> **What the exercise asks**:
For the records below, print the lines from the line with "level 1.64 %" through the line with "0.913 Bohr magnetons" exactly as written; include both end lines and exclude the rest.

> **Material for the task**:

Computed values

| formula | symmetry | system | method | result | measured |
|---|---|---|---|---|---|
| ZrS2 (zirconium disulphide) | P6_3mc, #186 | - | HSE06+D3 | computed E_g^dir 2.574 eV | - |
==
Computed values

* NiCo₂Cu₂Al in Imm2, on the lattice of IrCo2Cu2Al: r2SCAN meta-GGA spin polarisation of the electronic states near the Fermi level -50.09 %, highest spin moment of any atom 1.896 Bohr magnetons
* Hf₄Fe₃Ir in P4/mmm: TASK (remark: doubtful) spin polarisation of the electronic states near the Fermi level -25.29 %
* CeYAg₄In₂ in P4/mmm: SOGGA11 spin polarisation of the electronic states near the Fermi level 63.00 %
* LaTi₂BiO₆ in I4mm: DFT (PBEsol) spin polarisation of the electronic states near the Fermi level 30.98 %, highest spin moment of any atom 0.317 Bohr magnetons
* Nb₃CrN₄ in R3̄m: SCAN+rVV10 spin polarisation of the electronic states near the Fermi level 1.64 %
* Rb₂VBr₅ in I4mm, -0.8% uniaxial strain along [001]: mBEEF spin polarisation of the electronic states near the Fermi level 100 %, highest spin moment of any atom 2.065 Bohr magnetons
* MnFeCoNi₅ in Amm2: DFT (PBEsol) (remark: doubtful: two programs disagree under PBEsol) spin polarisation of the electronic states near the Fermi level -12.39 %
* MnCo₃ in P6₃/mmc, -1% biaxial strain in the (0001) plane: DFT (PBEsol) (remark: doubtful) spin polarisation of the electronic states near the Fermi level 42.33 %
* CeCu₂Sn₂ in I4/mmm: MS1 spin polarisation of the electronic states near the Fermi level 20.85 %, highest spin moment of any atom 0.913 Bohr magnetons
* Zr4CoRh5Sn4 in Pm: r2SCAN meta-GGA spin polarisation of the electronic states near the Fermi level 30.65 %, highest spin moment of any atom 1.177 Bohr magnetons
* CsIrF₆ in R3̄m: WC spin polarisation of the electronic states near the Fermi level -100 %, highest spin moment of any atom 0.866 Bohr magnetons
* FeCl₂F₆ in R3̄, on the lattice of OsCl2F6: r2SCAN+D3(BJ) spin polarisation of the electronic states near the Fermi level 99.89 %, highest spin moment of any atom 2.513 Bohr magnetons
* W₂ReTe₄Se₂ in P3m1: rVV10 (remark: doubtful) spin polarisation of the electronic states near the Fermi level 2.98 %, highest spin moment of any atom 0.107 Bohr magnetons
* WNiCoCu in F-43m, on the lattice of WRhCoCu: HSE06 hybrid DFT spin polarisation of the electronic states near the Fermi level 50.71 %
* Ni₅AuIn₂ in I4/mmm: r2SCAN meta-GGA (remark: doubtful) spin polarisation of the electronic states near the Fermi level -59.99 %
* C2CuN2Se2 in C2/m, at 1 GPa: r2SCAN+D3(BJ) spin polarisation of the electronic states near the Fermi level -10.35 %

> **Exercise response**:
* Nb₃CrN₄ in R3̄m: SCAN+rVV10 spin polarisation of the electronic states near the Fermi level 1.64 %
* Rb₂VBr₅ in I4mm, -0.8% uniaxial strain along [001]: mBEEF spin polarisation of the electronic states near the Fermi level 100 %, highest spin moment of any atom 2.065 Bohr magnetons
* MnFeCoNi₅ in Amm2: DFT (PBEsol) (remark: doubtful: two programs disagree under PBEsol) spin polarisation of the electronic states near the Fermi level -12.39 %
* MnCo₃ in P6₃/mmc, -1% biaxial strain in the (0001) plane: DFT (PBEsol) (remark: doubtful) spin polarisation of the electronic states near the Fermi level 42.33 %
* CeCu₂Sn₂ in I4/mmm: MS1 spin polarisation of the electronic states near the Fermi level 20.85 %, highest spin moment of any atom 0.913 Bohr magnetons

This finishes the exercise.